• [Work task 1] According to the article on the Toronto Maple Leafs' coaching changes, of which team has Steve Sullivan been made head coach?
• [Work task 2] Decide whether each statement agrees with the article on the Toronto Maple Leafs' coaching changes, answering yes or no and quoting the deciding words: (a) Mark Giordano held a development coaching role before his promotion; (b) Hailey Wickenheiser says that she joined the club in 2016; (c) the offseason changes have left the front office untouched.

Document extract: Begin

Toronto Maple Leafs

Two former Leafs fan-favorites receive big time coaching promotions

Love to see former players succeeding in the coaching ranks!

Trevor Connors

Trevor Connors


UPDATE 2: The Leafs have announced that assistant coach Steve Sullivan has been promoted to head coach of the team's AHL affiliate Toronto Marlies.

Additionally, the Leafs have promoted Mark Giordano from a development coaching role to an assistant coach on Sullivan's staff.


UPDATE: Long-time Leafs associate coach Hailey Wickenheiser confirmed on social media today indeed she was part of today's layoffs in the Leafs' longtime coaching and management staff.

From Wickenheiser herself:

For the past eight seasons, it has been an incredible honor to work for the Toronto Maple Leafs. Over the last few days, John Chayka and I had several discussions about my role moving forward. During those conversations, my expectation was that I would be in a position to continue to have a significant impact within the organization. However, it became clear that his leadership group envisioned a different path.

Since joining the club in 2018, I have been immensely proud of the work our player development team has accomplished. I want to sincerely thank the incredibly talented individuals, coaches, management, and players whom I have been fortunate enough to work alongside over the last eight years. I am deeply grateful for the opportunity, wish the team nothing but the best moving forward, and look forward to the next chapter.

Read below for our earlier report on the Leafs' changes today.


The Toronto Maple Leafs have spent this offseason tearing things down and building them back up at virtually every level of the organization. From the head coach's chair to the assistant roles flanking it, and now deep into the front office itself, the club has signaled that no department is safe from scrutiny. The latest round of changes may be the most telling yet about the direction the franchise is heading under its new leadership structure.

Document extract: End
Data supplied: Begin

Neural-network predictions (not simulated directly):

* rock-salt HoN: ML-DFT (r2SCAN) (remark: without LO-TO splitting) highest zone-center phonon 187 cm-1
* rhombohedral GaSeTeY [R3m]: ML-r2SCAN+rVV10 (remark: without LO-TO splitting) highest zone-center phonon 197 cm-1
* Y2CoTiO6 [P21/c]: ML-r2SCAN+U (remark: without LO-TO splitting) highest zone-center phonon 687 cm-1
* orthorhombic CEu₂N₁₀Si₅Sr [Pmn2₁]: ML-DFT (r2SCAN) (remark: without LO-TO splitting) highest zone-center phonon 1757 cm-1
* triclinic zirconium tin oxide (Zr₃SnO₈) [P1]: ML-r2SCANh (remark: without LO-TO splitting) highest zone-center phonon 757 cm-1
* orthorhombic Al₂BaS₂Se₂ [Cccm]: ML-r2SCAN+rVV10 (remark: without LO-TO splitting) highest zone-center phonon 487 cm-1
* Na4VHO5 [P31m]: ML-DFT (r2SCAN) (remark: without LO-TO splitting) highest zone-center phonon 2875 cm-1
* rhombohedral cesium holmium telluride (CsHoTe₂) [R-3m]: ML-r2SCAN+rVV10 (remark: without LO-TO splitting) highest zone-center phonon 149 cm-1
* tetragonal magnesium indium chromium oxide (MgInCrO₄) [P4₁22]: ML-r2SCAN+U (remark: without LO-TO splitting) highest zone-center phonon 675 cm-1
* tetragonal manganese chromium tantalum oxide (MnCrTaO₆) [P4₂nm]: ML-r2SCAN+U (remark: without LO-TO splitting) highest zone-center phonon 837 cm-1
* orthorhombic Al₂CsO₉ScTi₂ [Fdd2]: ML-r2SCANh (remark: without LO-TO splitting) highest zone-center phonon 928 cm-1
* tetragonal lithium yttrium oxide (LiYO₂) [I-42d]: ML-hybrid DFT (HSE06) (remark: without LO-TO splitting) highest zone-center phonon 608 cm-1
* Co2CuC [Pm]: ML-DFT (r2SCAN) (remark: without LO-TO splitting) highest zone-center phonon 781 cm-1
* hexagonal barium tungsten oxide (BaWO₄) [P-6]: ML-hybrid DFT (HSE06) (remark: without LO-TO splitting) highest zone-center phonon 936 cm-1
* Cr2(C2O4)(HPO4)2·2H2O [P-1]: ML-r2SCAN+U+rVV10 (remark: without LO-TO splitting) highest zone-center phonon 3538 cm-1
* orthorhombic BiCaO₆SbSr [P222]: ML-r2SCANh (remark: without LO-TO splitting) highest zone-center phonon 696 cm-1
* trigonal platinum gallium selenide (PtGaSe₃) [P-3m1]: ML-DFT (r2SCAN) (remark: without LO-TO splitting) highest zone-center phonon 269 cm-1
* monoclinic AsCdK₄P [P2₁/m]: ML-DFT (r2SCAN) (remark: without LO-TO splitting) highest zone-center phonon 290 cm-1
* Sr6NiRu2O12 [C2/m]: ML-r2SCAN+U (remark: without LO-TO splitting) highest zone-center phonon 773 cm-1
* triclinic NaO₆TmWZn [P1]: ML-r2SCANh (remark: without LO-TO splitting) highest zone-center phonon 870 cm-1
* monoclinic Ag₂Ga₂O₃S [C2]: ML-r2SCAN+rVV10 (remark: without LO-TO splitting) highest zone-center phonon 700 cm-1
* triclinic yttrium bismuth scandium sulfide (YBiSc₂S₆) [P1]: ML-r2SCAN+rVV10 (remark: without LO-TO splitting) highest zone-center phonon 345 cm-1
* Mg7GaV8O16 [P-1]: ML-hybrid DFT (HSE06) (remark: without LO-TO splitting) highest zone-center phonon 596 cm-1
* tetragonal barium strontium tungsten oxide (Ba₂SrWO₆) [I4/m]: ML-r2SCAN+U (remark: without LO-TO splitting) highest zone-center phonon 813 cm-1
* Sm6CrO12 [R-3]: ML-DFT (r2SCAN) (remark: without LO-TO splitting) highest zone-center phonon 684 cm-1
* rhombohedral radium technetium oxide (RaTcO₃) [R-3]: ML-DFT (r2SCAN) (remark: without LO-TO splitting) highest zone-center phonon 688 cm-1
* rhombohedral B₂MgN₂ [R-3m]: ML-DFT (r2SCAN) (remark: without LO-TO splitting) highest zone-center phonon 1076 cm-1
* orthorhombic BeCa₄O₂₅Si₁₀ [Cmme]: ML-DFT (r2SCAN) (remark: without LO-TO splitting) highest zone-center phonon 1238 cm-1
* pyrochlore Hf₂O₇Pr₂: ML-DFT (r2SCAN) (remark: without LO-TO splitting) highest zone-center phonon 767 cm-1
* tetragonal thallium copper nickel fluoride (Tl₂CuNiF₆) [P4/mmm]: ML-r2SCAN+U (remark: without LO-TO splitting) highest zone-center phonon 453 cm-1
* tetragonal rubidium indium gold bromide (Rb₂InAuBr₆) [I4/mmm]: ML-r2SCAN+rVV10 (remark: without LO-TO splitting) highest zone-center phonon 247 cm-1
* rhombohedral strontium calcium chromium oxide (SrCa₅Cr₂O₁₂) [R3]: ML-hybrid DFT (HSE06) (remark: without LO-TO splitting) highest zone-center phonon 844 cm-1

Na2Mg2Si2O7 (space group Amm2), (010) slab, from the bulk band edges
functional: ML-HSE06 hybrid DFT
electron affinity: 0.54 eV

BaCaF4 (space group R-3m), (0001) slab, from the bulk band edges
functional: ML-HSE06 hybrid DFT
electron affinity: 0.10 eV

MgCaO2 (space group I4_1/amd), (100) slab, from the bulk band edges
functional: ML-r2SCAN+U
electron affinity: -0.22 eV

CuAl2SiBS7 (space group P3_1), (2-1-11) slab, from the bulk band edges
functional: ML-HSE06 hybrid DFT
electron affinity: 3.41 eV

PdS (space group P42/m), (121) surface, from the bulk band edges
functional: ML-r2SCAN meta-GGA
electron affinity: 5.67 eV

Ga6MoO12 (space group R-3), (10-11) slab, from the bulk band edges
functional: ML-r2SCAN meta-GGA
electron affinity: 5.16 eV

Li7Be8AgP8 (space group Pnma), (031) surface, from the bulk band edges
functional: ML-HSE06 hybrid DFT
electron affinity: 2.73 eV

SrMo2O4 (space group Pnma), (101) slab, from the bulk band edges
functional: ML-HSE06 hybrid DFT
electron affinity: 1.14 eV

RaRuO3 (space group R-3m), (10-14) slab, from the bulk band edges
functional: ML-HSE06 hybrid DFT
electron affinity: 3.03 eV

La2HfO5 (space group Cmcm), (131) surface, from the bulk band edges
functional: ML-HSE06 hybrid DFT
electron affinity: 0.98 eV

Ag2InAlSe4 (space group I-4), (101) surface, from the bulk band edges
functional: ML-r2SCAN meta-GGA
electron affinity: 4.78 eV

LiUO2(CO3)Cl (space group P2_1/c), (102) slab, from the bulk band edges
functional: ML-HSE06 hybrid DFT
electron affinity: 4.95 eV

Cu4B3AlTe8 (space group P1), (10-1) slab, from the bulk band edges
functional: ML-HSE06 hybrid DFT
electron affinity: 3.33 eV

Ag2MgGeSe4 (space group I-42m), (102) slab, from the bulk band edges
functional: ML-r2SCAN+rVV10
electron affinity: 5.14 eV

In4Sn3O12 (space group P1), (01-1) slab, from the bulk band edges
functional: ML-HSE06 hybrid DFT
electron affinity: 5.19 eV

Sn9H7BrCuN3O2 (space group P-1), (111) slab, from the bulk band edges
functional: ML-r2SCAN+rVV10
electron affinity: 3.21 eV

Ba8SrNd3Cu3S15 (space group P-1), (001) slab, from the bulk band edges
functional: ML-HSE06 hybrid DFT
remark: 4f levels left out
electron affinity: 2.28 eV

YGaF6 (space group R-3), (21-34) slab, from the bulk band edges
functional: ML-r2SCAN meta-GGA
electron affinity: 3.17 eV

Ga2As2HBr (space group R3m), (11-20) slab, from the bulk band edges
functional: ML-r2SCAN+rVV10
electron affinity: 4.14 eV

Fe2S3 (space group P6_1), (10-10) slab, from the bulk band edges
functional: ML-HSE06 hybrid DFT
electron affinity: 4.90 eV

Y3GaO6 (space group Cmc2_1), (110) slab, from the bulk band edges
functional: ML-HSE06 hybrid DFT
electron affinity: 0.80 eV

Y5Si3O13 (space group P6_3/m), (0001) slab, from the bulk band edges
functional: ML-HSE06 hybrid DFT
electron affinity: 2.25 eV

NaPN2 (space group I-42d), (101) slab, from the bulk band edges
functional: ML-HSE06 hybrid DFT
electron affinity: -0.49 eV

GaAl2P3 (space group Cc), (010) surface, from the bulk band edges
functional: ML-r2SCAN meta-GGA
electron affinity: 3.88 eV

Ca3Hg8Bi6P2Se19 (space group P2221), (510) surface, from the bulk band edges
functional: ML-HSE06 hybrid DFT
electron affinity: 4.12 eV

Ru2SeS3 (space group P21), (001) surface, from the bulk band edges
functional: ML-r2SCAN meta-GGA
electron affinity: 4.64 eV

SrAu2SiO4 (space group I222), (010) slab, from the bulk band edges
functional: ML-r2SCAN+rVV10
electron affinity: 4.02 eV

Ba2La2NiW2O12 (space group R-3), (0001) surface, from the bulk band edges
functional: ML-HSE06 hybrid DFT
electron affinity: 0.89 eV

Y2ZrS5 (space group Pnma), (100) slab, from the bulk band edges
functional: ML-HSE06 hybrid DFT
electron affinity: 3.72 eV

Pa3O6(TaO4) (space group P-4m2), (201) surface, from the bulk band edges
functional: ML-r2SCAN+rVV10
electron affinity: 4.13 eV

Ba2NiSnTe4 (space group P2/m), (10-1) slab, from the bulk band edges
functional: ML-HSE06 hybrid DFT
electron affinity: 3.13 eV

Cu3NbSe4 (space group P-43m), (110) slab, from the bulk band edges
functional: ML-HSE06 hybrid DFT
electron affinity: 2.98 eV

Q: What does ML-BEEF-vdW, on RPBE's structures give for the (11$\bar{2}$0) face of Hf$_6$FeIr$_2$ (space group P$\bar{6}$2m, No. 189)?
A: The ΔE$_{ads}$ of H* (DFT, BEEF-vdW) is -0.97 eV.

Q: What does ML-RPBE give for the (113) surface of Ti3Cu2ZnSc6 (space group P4/mmm)?
A: The adsorption energy of atomic hydrogen at the GGA-RPBE level is -0.98 eV.

Task: estimate the ML-RPBE result for the (100) surface of SbRhTe4 (space group C2/m).
Answer: adsorption energy of atomic sulfur at the GGA-RPBE level 0.71 eV

Task: estimate the ML-RPBE result for the (1 1 2) face of HfCuSn$_5$ (space group P4/mmm, No. 123).
Answer: E$_{ads}$ of OOH (RPBE) 2.92 eV

Q: What does ML-r2SCAN give for the (0001) face of Hf$_3$Hg$_2$B$_5$ (space group P$\bar{3}$m1, No. 164)?
A: The adsorption energy E$_{ads}$ of S at the r2SCAN level is 0.10 eV.

Task: estimate the ML-RPBE result for the (1 0 3) face of Hf$_6$Ta$_3$NbV$_2$C$_5$ (space group Immm, No. 71).
Answer: adsorption energy of atomic oxygen at the GGA-RPBE level -3.00 eV

Task: estimate the ML model of the study of adsorption in HSE06 (starting from r²SCAN's structures) result for the (10-11) surface of Y3InN2 (space group P63/mmc).
Answer: DFT-HSE06 adsorption energy of atomic nitrogen -1.23 eV

Q: What does an ML model of the study of adsorption in HSE06 (starting from r²SCAN's structures) give for the (0 0 1) face of Ti$_2$Au$_5$As$_2$ (space group Pc, No. 7)?
A: The DFT-HSE06 adsorption energy of atomic sulfur is -0.42 eV.

Q: What does an ML model of the study of adsorption in HSE06 (starting from r²SCAN+rVV10's structures) give for a (109) slab of NdRu2Ge2 (neodymium ruthenium germanide) (space group I4/mmm)?
A: The DFT-HSE06 adsorption energy of atomic hydrogen is -0.76 eV.

Q: What does ML-RPBE give for the (1 0 3) face of Ca$_3$Hf$_5$C$_5$O$_3$ (space group P4/nmm, No. 129)?
A: The adsorption energy of atomic chlorine at the GGA-RPBE level is -2.14 eV.

Q: What does ML-r2SCAN give for the (1 0 4) face of MgTa$_4$Pt$_5$ (space group P4/mmm, No. 123)?
A: The adsorption energy E$_{ads}$ of O at the r2SCAN level is -2.47 eV.

Task: estimate the ML-RPBE result for the (1 3 0) face of Rb$_2$Ho$_2$ZrTe$_7$H$_2$ (space group C222, No. 21).
Answer: E$_{ads}$ of CO (RPBE) -0.45 eV

Q: What does ML-RPBE give for the (11$\bar{2}$0) face of PdGa (space group P6$_3$/mmc, No. 194)?
A: The E$_{ads}$ of CO (RPBE) is -0.52 eV.

Task: estimate the ML-RPBE result for the (112) surface of Ni4Nb7 (space group P-1).
Answer: adsorption energy of atomic oxygen at the GGA-RPBE level -2.27 eV

Task: estimate the ML model of the study of adsorption in HSE06+D4 (starting from r²SCAN's structures) result for the (11$\bar{2}$0) face of Yb$_3$Ti$_4$Ge$_9$C$_3$ (space group P6$_3$/mmc, No. 194).
Answer: ΔE$_{ads}$ of H (HSE06-D4) -0.80 eV

Task: estimate the ML model of the study of adsorption in HSE06 (starting from r²SCAN's structures) result for the (0 0 1) face of Gd$_2$MgO$_4$ (space group Pnma, No. 62).
Answer: ΔE$_{ads}$(CO) at the HSE06 level -0.33 eV

Task: estimate the ML model of the study of adsorption in HSE06 (starting from r²SCAN's structures) result for the (0001) face of RuIr$_3$Te$_8$ (space group P$\bar{3}$m1, No. 164).
Answer: ΔE$_{ads}$(CH$_3$) at the HSE06 level 0.76 eV

Q: What does an ML model of the study of adsorption in HSE06+D4 (starting from r²SCAN's structures) give for the (310) surface of Zr2Co (space group I4/mcm)?
A: The ΔE$_{ads}$ of Cl (HSE06-D4) is -3.06 eV.

Q: What does ML-r2SCAN give for the (40-1) surface of AlNiSn7Rh5 (space group Cm)?
A: The adsorption energy E$_{ads}$ of H at the r2SCAN level is -0.36 eV.

Q: What does ML-RPBE give for the (2 1 3) face of Fe$_5$B$_3$ (space group I4/mcm, No. 140)?
A: The adsorption energy of atomic carbon at the GGA-RPBE level is 1.73 eV.

Q: What does an ML model of the study of adsorption in HSE06 (starting from r²SCAN's structures) give for the (10$\bar{1}$0) face of NbAg (space group P6$_3$/mmc, No. 194)?
A: The DFT-HSE06 adsorption energy of atomic oxygen is -2.03 eV.

Task: estimate the ML-RPBE result for the (10$\bar{1}$4) face of Tl$_2$InAsO$_4$ (space group R$\bar{3}$m, No. 166).
Answer: adsorption energy of atomic chlorine at the GGA-RPBE level 0.16 eV

Q: What does an ML model of the study of adsorption in HSE06 (starting from r²SCAN's structures) give for the (1 0 2) face of CaCu$_2$GeS$_4$ (space group I$\bar{4}$2m, No. 121)?
A: The ΔE$_{ads}$(CO) at the HSE06 level is -0.61 eV.

Q: What does ML-RPBE give for the (010) surface of NbGaSi (space group Cmcm)?
A: The adsorption energy of atomic hydrogen at the GGA-RPBE level is 0.04 eV.

Q: What does ML-r2SCAN give for the (0001) face of BaSi(FeO$_3$)$_2$ (space group R$\bar{3}$, No. 148)?
A: The adsorption energy E$_{ads}$ of S at the r2SCAN level is 0.44 eV.

Q: What does ML-BEEF-vdW, on RPBE's structures give for the (2 0 1) face of Ac$_6$V$_4$Ga$_6$Si$_3$Ni$_3$ (space group P$\bar{4}$m2, No. 115)?
A: The CO adsorption energy (BEEF-vdW) is -1.84 eV.

Q: What does ML-RPBE give for the (3 0 $\bar{2}$) face of Ba$_2$Sr$_3$In$_2$ (space group C2/m, No. 12)?
A: The adsorption energy of atomic oxygen at the GGA-RPBE level is -2.29 eV.

Task: estimate the ML-RPBE result for the (10$\bar{1}$0) face of Pd$_9$Cu$_3$B$_5$ (space group P$\bar{6}$2m, No. 189).
Answer: adsorption energy of atomic hydrogen at the GGA-RPBE level -0.27 eV

Task: estimate the ML-RPBE result for the (0001) surface of Sn4As2F (space group R-3m).
Answer: adsorption energy of atomic nitrogen at the GGA-RPBE level 1.64 eV

Task: estimate the ML model of the study of adsorption in HSE06 (starting from r²SCAN's structures) result for the (0001) face of molybdenum digermanide (MoGe$_2$) (space group P6$_2$22, No. 180).
Answer: DFT-HSE06 adsorption energy of atomic chlorine -1.20 eV

Task: estimate the ML model of the study of adsorption in HSE06 (starting from r²SCAN's structures) result for the (1 0 0) face of Lu$_5$TaC$_4$ (space group C2/m, No. 12).
Answer: DFT-HSE06 adsorption energy of atomic hydrogen -1.24 eV

Task: estimate the ML-RPBE result for the (0 0 1) face of Sr$_4$Pt$_2$HfO$_8$ (space group I$\bar{4}$m2, No. 119).
Answer: adsorption energy of atomic chlorine at the GGA-RPBE level -0.83 eV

Data supplied: End

• [Problem solution 1] The Toronto Marlies, the Leafs' AHL affiliate.

• [Problem solution 2]
(a) Yes: "the Leafs have promoted Mark Giordano from a development coaching role"
(b) No: "Since joining the club in 2018"
(c) No: "and now deep into the front office itself"